Work instruction: Copy each line below that includes "Fermi".

Recorded information Start Marker

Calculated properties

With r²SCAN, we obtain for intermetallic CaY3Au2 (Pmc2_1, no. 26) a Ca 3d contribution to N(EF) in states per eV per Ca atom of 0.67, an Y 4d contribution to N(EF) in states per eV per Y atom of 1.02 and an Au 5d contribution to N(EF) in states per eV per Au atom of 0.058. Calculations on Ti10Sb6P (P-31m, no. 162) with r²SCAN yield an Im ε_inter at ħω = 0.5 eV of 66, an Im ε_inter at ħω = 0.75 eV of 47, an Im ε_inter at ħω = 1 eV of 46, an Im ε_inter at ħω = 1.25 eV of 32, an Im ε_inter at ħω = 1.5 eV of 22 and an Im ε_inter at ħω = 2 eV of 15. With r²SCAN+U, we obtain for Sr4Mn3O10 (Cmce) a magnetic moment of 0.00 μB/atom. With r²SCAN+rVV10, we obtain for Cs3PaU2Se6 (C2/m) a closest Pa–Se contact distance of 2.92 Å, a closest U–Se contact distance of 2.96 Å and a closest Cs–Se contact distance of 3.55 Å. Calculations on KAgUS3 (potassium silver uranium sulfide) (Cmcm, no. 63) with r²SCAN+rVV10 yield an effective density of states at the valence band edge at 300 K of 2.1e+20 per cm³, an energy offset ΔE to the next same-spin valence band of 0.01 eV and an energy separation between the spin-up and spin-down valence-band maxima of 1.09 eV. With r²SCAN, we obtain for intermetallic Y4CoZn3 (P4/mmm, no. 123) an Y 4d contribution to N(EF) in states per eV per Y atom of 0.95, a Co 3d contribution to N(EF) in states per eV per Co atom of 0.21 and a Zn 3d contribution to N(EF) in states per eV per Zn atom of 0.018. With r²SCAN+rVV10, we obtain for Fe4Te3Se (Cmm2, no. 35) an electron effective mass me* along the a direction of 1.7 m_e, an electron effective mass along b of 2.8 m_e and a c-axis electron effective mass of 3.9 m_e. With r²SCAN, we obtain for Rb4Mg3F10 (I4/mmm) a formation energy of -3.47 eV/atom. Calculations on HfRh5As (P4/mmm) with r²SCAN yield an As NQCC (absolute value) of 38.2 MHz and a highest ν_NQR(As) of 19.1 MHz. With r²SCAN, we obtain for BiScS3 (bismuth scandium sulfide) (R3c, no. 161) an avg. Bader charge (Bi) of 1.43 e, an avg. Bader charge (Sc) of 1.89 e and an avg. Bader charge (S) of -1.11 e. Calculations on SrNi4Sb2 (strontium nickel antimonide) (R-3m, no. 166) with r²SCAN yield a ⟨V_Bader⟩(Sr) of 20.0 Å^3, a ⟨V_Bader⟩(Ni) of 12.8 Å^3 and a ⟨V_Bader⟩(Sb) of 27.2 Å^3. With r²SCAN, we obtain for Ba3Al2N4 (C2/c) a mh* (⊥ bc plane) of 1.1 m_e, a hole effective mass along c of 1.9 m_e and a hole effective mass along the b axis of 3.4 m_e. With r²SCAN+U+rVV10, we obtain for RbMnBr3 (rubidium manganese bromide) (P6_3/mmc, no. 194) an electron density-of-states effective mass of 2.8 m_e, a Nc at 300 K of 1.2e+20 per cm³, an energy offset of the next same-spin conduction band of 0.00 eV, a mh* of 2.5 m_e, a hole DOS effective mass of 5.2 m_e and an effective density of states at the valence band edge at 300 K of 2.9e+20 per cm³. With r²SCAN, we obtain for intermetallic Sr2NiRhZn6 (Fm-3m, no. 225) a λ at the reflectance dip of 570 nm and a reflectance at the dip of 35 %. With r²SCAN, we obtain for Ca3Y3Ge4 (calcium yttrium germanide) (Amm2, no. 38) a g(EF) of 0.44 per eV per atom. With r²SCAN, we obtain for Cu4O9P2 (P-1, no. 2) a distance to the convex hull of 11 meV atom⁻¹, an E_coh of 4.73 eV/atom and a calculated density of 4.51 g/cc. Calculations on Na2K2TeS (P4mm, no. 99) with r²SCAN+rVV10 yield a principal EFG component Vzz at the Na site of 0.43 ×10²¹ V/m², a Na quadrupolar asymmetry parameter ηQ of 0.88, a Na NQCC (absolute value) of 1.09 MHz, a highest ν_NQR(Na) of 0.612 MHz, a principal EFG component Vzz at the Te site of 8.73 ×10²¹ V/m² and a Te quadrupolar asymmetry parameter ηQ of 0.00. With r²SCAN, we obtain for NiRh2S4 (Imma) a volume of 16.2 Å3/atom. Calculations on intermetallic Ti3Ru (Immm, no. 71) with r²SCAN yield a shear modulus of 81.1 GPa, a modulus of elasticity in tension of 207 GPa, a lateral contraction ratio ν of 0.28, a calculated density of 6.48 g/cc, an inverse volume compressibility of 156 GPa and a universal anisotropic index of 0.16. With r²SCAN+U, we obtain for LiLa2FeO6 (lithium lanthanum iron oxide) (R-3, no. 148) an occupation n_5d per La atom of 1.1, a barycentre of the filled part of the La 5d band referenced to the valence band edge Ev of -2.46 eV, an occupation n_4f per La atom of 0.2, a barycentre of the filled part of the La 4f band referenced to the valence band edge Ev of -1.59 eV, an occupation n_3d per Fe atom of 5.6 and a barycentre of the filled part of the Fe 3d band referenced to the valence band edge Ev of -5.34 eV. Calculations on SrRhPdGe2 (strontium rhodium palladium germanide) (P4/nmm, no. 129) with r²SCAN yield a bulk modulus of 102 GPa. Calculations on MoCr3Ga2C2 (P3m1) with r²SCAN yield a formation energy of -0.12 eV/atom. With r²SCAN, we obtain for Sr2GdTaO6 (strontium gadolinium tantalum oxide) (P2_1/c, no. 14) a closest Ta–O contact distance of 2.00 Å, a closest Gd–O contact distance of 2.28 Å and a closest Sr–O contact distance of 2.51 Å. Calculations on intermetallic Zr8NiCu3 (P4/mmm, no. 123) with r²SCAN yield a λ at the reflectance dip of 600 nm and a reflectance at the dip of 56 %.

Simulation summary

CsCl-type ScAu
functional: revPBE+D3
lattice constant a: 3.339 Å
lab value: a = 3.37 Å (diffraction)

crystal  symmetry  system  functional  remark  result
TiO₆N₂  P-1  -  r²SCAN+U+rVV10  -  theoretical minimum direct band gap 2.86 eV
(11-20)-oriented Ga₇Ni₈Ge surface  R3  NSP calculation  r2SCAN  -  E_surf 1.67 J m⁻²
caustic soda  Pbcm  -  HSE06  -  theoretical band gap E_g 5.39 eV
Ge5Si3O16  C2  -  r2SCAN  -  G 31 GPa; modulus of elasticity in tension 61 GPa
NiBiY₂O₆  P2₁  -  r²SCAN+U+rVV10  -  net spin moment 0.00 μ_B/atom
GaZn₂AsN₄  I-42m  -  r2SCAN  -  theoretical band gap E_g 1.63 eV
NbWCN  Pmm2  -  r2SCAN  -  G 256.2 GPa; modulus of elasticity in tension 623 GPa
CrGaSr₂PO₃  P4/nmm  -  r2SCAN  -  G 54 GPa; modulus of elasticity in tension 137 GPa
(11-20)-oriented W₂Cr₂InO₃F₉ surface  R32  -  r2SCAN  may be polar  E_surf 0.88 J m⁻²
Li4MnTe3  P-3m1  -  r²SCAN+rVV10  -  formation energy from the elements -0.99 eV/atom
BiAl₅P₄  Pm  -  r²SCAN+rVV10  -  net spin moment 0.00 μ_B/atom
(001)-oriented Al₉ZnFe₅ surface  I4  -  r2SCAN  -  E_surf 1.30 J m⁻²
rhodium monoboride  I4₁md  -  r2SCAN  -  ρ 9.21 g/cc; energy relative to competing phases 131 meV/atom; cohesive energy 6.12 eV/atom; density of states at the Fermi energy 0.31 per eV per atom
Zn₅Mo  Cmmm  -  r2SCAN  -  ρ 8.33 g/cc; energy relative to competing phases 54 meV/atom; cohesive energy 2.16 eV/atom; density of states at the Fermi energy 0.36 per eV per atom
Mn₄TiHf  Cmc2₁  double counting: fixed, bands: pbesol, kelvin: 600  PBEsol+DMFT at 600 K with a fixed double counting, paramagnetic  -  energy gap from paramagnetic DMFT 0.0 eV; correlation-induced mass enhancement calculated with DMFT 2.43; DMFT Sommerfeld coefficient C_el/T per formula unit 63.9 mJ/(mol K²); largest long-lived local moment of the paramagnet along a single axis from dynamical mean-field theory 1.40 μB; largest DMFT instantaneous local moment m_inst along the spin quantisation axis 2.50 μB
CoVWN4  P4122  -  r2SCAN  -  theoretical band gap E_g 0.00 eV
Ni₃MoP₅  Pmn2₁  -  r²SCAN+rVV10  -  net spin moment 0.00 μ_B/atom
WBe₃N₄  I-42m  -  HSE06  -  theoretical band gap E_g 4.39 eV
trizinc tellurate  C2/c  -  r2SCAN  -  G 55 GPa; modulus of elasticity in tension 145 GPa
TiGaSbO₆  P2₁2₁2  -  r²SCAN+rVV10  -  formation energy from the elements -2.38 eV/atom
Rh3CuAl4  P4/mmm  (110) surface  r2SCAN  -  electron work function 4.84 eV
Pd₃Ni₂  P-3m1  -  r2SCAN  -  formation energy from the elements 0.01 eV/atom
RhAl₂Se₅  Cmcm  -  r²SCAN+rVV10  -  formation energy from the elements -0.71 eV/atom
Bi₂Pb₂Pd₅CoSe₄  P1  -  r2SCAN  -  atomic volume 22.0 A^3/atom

Recorded information End Marker

Your solution:
rhodium monoboride  I4₁md  -  r2SCAN  -  ρ 9.21 g/cc; energy relative to competing phases 131 meV/atom; cohesive energy 6.12 eV/atom; density of states at the Fermi energy 0.31 per eV per atom
Zn₅Mo  Cmmm  -  r2SCAN  -  ρ 8.33 g/cc; energy relative to competing phases 54 meV/atom; cohesive energy 2.16 eV/atom; density of states at the Fermi energy 0.36 per eV per atom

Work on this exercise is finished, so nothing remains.